Gailus includes several documents that give the closest glimpse of Schmitz. In addition to the text of her 1935 memorandum and the 1938 letter to Gollwitzer he has included a speech that Schmitz delivered in Hanau on September 7, 1950, at a ceremony commemorating “the victims of fascism and the war.” By 1950 German speeches on such occasions could easily slide into rationalization and alibis. Not surprisingly, Schmitz’s words summoned her audience to the responsibility of remembering and remembering accurately, not just for political reasons, but because, in her words, “otherwise we would be defrauding ourselves of our human dignity.” She concluded her remarks with references to Jochen Klepper, Hildegard Schaeder, Klaus and Dietrich Bonhoeffer—and yet said not a word about her own acts of courage and integrity.

Outside of a very small circle of acquaintances—including several Jewish colleagues whom Schmitz had helped and who wrote affidavits for her after 1945—Schmitz remained unknown and unrecognized. One reason that emerges very clearly in this biography was her modesty. The memorandum was unsigned and, with Niemoeller’s early attribution of it to Meusel, the historical record seemed to have been established. But Schmitz lived long enough that she could have corrected it (Meusel was in ill health after the war and died in 1953). And as Meyer’s 1999 essay showed, Schmitz did assemble documentation after 1945—affidavits from people she had helped as well as the affidavit from Wibbeling. She had clarified the record, at least for herself—but in the decades that followed she didn’t tell her story. Even Dietgard Meyer later told Gailus that she had never learned about the memorandum directly from Schmitz.

And no one asked her. For a very long time the women of the church struggle and resistance circles were forgotten and on the margins of the historiography. Extensive documentation emerged from the work during the 1980s of Göttingen systematic theology professor Hannelore Erhart and a group of former Confessing Church Theologinnen and doctoral students, leading to several volumes, including the 1999 one with the essay on Schmitz. My own work (For the Soul of the People, 1992) included a study of the role of women in the Confessing Church based upon of my oral histories with about 25 of the Theologinnen and women who had been in the resistance. More recently, biographies of women like Schmitz and Gertrud Staewen (Marlies Flesch-Thebesius, Zu den Aussenseitern gestellt: Die Geschichte der Gertrud Staewen, 1894-1987, 2004) have appeared.

Yet another question arises, and Gailus addresses it bluntly in this volume: why didn’t any of those who had known her and worked with her during the Nazi era come forward in the postwar era to acknowledge her courage and the role she had played? Why is it that the leading figures in the Kirchenkampf who had known her during the 1930s (Gollwitzer, Niesel, and Barth, among others)—and who eventually wrote and spoke so extensively about the events of the church struggle—failed to tell the story of Elisabeth Schmitz? The portrait of her in this biography shows a woman driven by outrage at the Nazi persecution of the Jews, someone who was active in the most prominent Confessing Church circles Berlin: in the Gossen Mission, in Dahlem, in Charlottenburg, at the Kaiser-Wilhelm-Gedächtniskirche. As yet, as Gailus notes, when Schmitz died in 1977 only seven people attended her funeral.

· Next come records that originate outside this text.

Computed values

- HgP2 in P43212: r2SCAN meta-GGA cell volume per atom 23.0 A^3/atom
- AgW7Se16 in Cm: HSE06 hybrid DFT calculated band gap 0.00 eV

DFT results

Compound; Symmetry; Theory; Energy of mixing ΔE_mix (reference states: NaCdAs and NaCdP, both in space group F-43m) [meV atom⁻¹]
Na2Cd2AsP; P-4m2, no. 115; WC; 2.946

Q: What does LAK + Boltzmann transport with a constant mean free path give for Nb5Ni4P4 [I4/m] (r2SCAN structure) (remark: the same calculation in r2SCAN missed its lab check)?
A: The apparent carrier concentration from the magnitude of the mean Hall coefficient at 295 K is 2.86 ×10²² cm⁻³ and the Hall mobility μH at 295 K per nanometer of mean free path is 0.927 cm²/Vs.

Computed values

compound & system & theory & remark & result \\
\hline
the reaction NiCp(NO)* → Ni(Cp)* + NO* on Ni/Si-terminated NiSi(010) (axes b < a < c) & - & RPBE//rev-vdW-DF2 & this method puts whole depositions too far uphill & reaction energy at infinite separation of the adsorbed species -0.42 eV \\
amorphous HfO$_{2}$ with 6.7 OH per 100 Å² of surface & reaction O-H* + HfCp(NMe2)3 → O-Hf(C5H5)(NMe2)2* + HNMe2 (HfCp(NMe2)3 = (cyclopentadienyl)tris(dimethylamido)hafnium) at a full inhibitor layer of 1,3-dimethylimidazol-2-ylidene (bound by IMe + H* → C5H9N2*; 0.8 per nm²), cell footprint 1.19 nm² & HSE06-D3(BJ)//r2SCAN+rVV10 & not checked against measurements; one patch of a glass that a learned potential made; the top may be a constrained point on the way into the layer & TS energy relative to separated reactants -1.01 eV; transition-state energy difference between the inhibited and uninhibited surfaces (inhibited − uninhibited, each at its best site) 0.74 eV \\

In any case, we now have this fine biography of Schmitz. It is among the recent German books that I wish could be published in English; it would be a strong addition to any course on the Third Reich. Her story is so compelling that I think it would find wider interest, and the chapters on Erinnerungskultur and the emergence of the historiography of the Kirchenkampf—and the emergence of her own story and the correction of the historical record—could stand alone as studies in the creation of historical narrative.